US President Donald Trump said on Tuesday via Truth Social that he would suspend military action against Iran for two weeks, hours before a deadline he set for Tehran to reopen the Strait of Hormuz or face strikes on key infrastructure. Iran’s Supreme National Security Council accepted the ceasefire, while stating the pause does not end the broader conflict—an issue markets may need to reprice if hostilities resume around April 22.
Cross-asset moves suggested the rally was part of a broader risk-on shift. Brent crude moved back toward about $94 per barrel from elevated levels, easing inflation expectations and reducing risk-off pressure that had kept Bitcoin capped below $70,000 for nearly two weeks. S&P 500 and Dow futures also rose, indicating the move was not purely crypto-specific.
Riya Sehgal of Delta Exchange said Bitcoin is behaving like “a high-beta macro asset,” sensitive to liquidity, rate expectations, and geopolitical stability. CoinSwitch Markets Desk projected a potential move toward $75,000 if momentum holds, while identifying $68,000 as near-term support.

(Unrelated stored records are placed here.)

{"formula": "the gas-phase ion-pair formation e⁻ + CuO2 → CuO⁺ + O⁻ + e⁻", "xc": "PBE0-D3(BJ)//ωB97X-D3(BJ)", "remark": "not checked against measurements; the double hybrid and the other functionals disagree; a ground state's spin is unsure", "thermochemical onset at 0 K [eV]": 10.63}
{"formula": "gas-phase ion-pair formation e⁻ + RuMeF3 → RuF3⁻ + CH3⁺ + e⁻", "xc": "B2GP-PLYP-D3(BJ)//ωB97X-D3(BJ)", "remark": "not checked against measurements; a ground state's spin is unsure", "thermochemical onset at 0 K [eV]": 8.81}
{"formula": "gas-phase dissociative ionization e⁻ + InH2Et → InH2 + C2H5⁺ + 2 e⁻", "xc": "ωB97M-V//ωB97X-D3(BJ)", "remark": "not checked against measurements", "thermochemical onset at 0 K [eV]": 10.51}
{"formula": "dissociative electron capture by gaseous Mo(O)HCl to give MoOCl⁻ and atomic hydrogen", "xc": "r²SCAN-D4//ωB97X-D3(BJ)", "remark": "not checked against measurements; a ground state's spin is unsure", "thermochemical onset at 0 K [eV]": 1.61}
{"formula": "reaction ReOF₂(g) + e⁻ → ReF₂⁺(g) + O(g) + 2e⁻", "xc": "PBE0-D3(BJ)//ωB97X-D3(BJ)", "remark": "not checked against measurements", "thermochemical onset at 0 K [eV]": 15.68}
{"formula": "gas-phase ion-pair formation e⁻ + dmbd → CH3C(CH2)C(CH2)2⁺ + H⁻ + e⁻", "case": "parent molecule: 2,3-dimethyl-1,3-butadiene", "xc": "r²SCAN-D4//ωB97X-D3(BJ)", "remark": "not checked against measurements", "thermochemical onset at 0 K [eV]": 10.87}
{"formula": "gas-phase dissociative ionization e⁻ + ZnMe(CH2tBu) → ZnMe⁺ + CH2tBu + 2 e⁻", "xc": "B2GP-PLYP-D3(BJ)//ωB97X-D3(BJ)", "remark": "not checked against measurements", "thermochemical onset at 0 K [eV]": 10.21}
{"formula": "gas-phase DEA reaction RuOF₂ + e⁻ → RuOF + F⁻", "xc": "ωB97M-V//ωB97X-D3(BJ)", "remark": "not checked against measurements; a ground state's spin is unsure", "thermochemical onset at 0 K [eV]": 0.80}
{"formula": "capture of a free electron by vapor-phase YBr₂(NH₂) with dissociation to YBr₂⁻ + NH₂", "xc": "r²SCAN-D4//ωB97X-D3(BJ)", "remark": "not checked against measurements", "thermochemical onset at 0 K [eV]": 2.93}
{"formula": "gas-phase dissociative electron attachment e⁻ + TiCl2(OEt) → TiCl(OEt) + Cl⁻", "xc": "ωB97M-V//ωB97X-D3(BJ)", "remark": "not checked against measurements", "thermochemical onset at 0 K [eV]": 1.11}
{"formula": "gas-phase dissociative electron attachment e⁻ + ZnMe(tBu) → ZnMe⁻ + tBu", "xc": "B2GP-PLYP-D3(BJ)//ωB97X-D3(BJ)", "remark": "not checked against measurements", "thermochemical onset at 0 K [eV]": 1.77}
{"formula": "the gas-phase dissociative electron attachment e⁻ + AlCl3(PMe3) → AlCl3⁻ + PMe3", "xc": "ωB97M-V//ωB97X-D3(BJ)", "remark": "not checked against measurements", "thermochemical onset at 0 K [eV]": 0.29}
{"formula": "gas-phase ion-pair formation e⁻ + MoMeF4 → MoMeF3⁺ + F⁻ + e⁻", "xc": "ωB97M-V//ωB97X-D3(BJ)", "remark": "not checked against measurements", "thermochemical onset at 0 K [eV]": 9.53}
{"formula": "the gas-phase dissociative ionization e⁻ + Zr(NMe2)(OH) → Zr(OH) + NMe2⁺ + 2 e⁻", "xc": "ωB97M-V//ωB97X-D3(BJ)", "remark": "not checked against measurements; a ground state's spin is unsure; spin-contaminated; the ion is taken intact, though it has a lower isomer", "thermochemical onset at 0 K [eV]": 12.49}
{"formula": "gas-phase ion-pair formation e⁻ + Mo(vinyl)F5 → Mo(vinyl)F4⁺ + F⁻ + e⁻", "xc": "PBE0-D3(BJ)//ωB97X-D3(BJ)", "remark": "not checked against measurements", "thermochemical onset at 0 K [eV]": 8.89}
{"formula": "the gas-phase dissociative electron attachment e⁻ + InCl3(PH3) → InCl3⁻ + PH3", "xc": "PBE0-D3(BJ)//ωB97X-D3(BJ)", "remark": "not checked against measurements", "thermochemical onset at 0 K [eV]": -1.71}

{"formula": "V2RhGe", "sg": "P21/m", "xc": "r²SCAN", "volume per atom [Å³ per atom]": 13.7}
{"formula": "GdMgPd", "sg": "P-62m", "xc": "r²SCAN", "volume per atom [Å³ per atom]": 22.0, "expt.": "volume 21.88 Å³/atom (diffraction)"}
{"formula": "C6H12N2S2", "sg": "P21/c", "xc": "r²SCAN+rVV10", "volume per atom [Å³ per atom]": 8.9, "expt.": "volume 9.41 Å³/atom (293 K, diffraction)"}
{"formula": "KLiFeCl4", "sg": "P21", "xc": "r²SCAN+U+rVV10", "volume per atom [Å³ per atom]": 22.8}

Analysts described the move as a short squeeze layered on a geopolitical relief trade. Approximately $400 million in short positions were liquidated in the eight hours after Trump’s announcement, with an additional $270 million unwound over the following 24 hours.
The broader crypto market cap reached $2.52 trillion at the peak. Ethereum, Solana, XRP, and Dogecoin also posted gains alongside Bitcoin, consistent with a broad recovery in risk appetite.
Entering Tuesday’s session, Bitcoin had been range-bound between $66,000 and $70,200 for most of Q1 2026, with Strait of Hormuz disruptions acting as a ceiling on risk appetite. The $70,000 level had held as a key threshold for nearly two weeks before the ceasefire announcement cleared it.
The Crypto Fear & Greed Index showed an extreme fear reading of 11 on Tuesday, suggesting the market was heavily underpositioned ahead of the rally and helping explain the scale of short liquidations.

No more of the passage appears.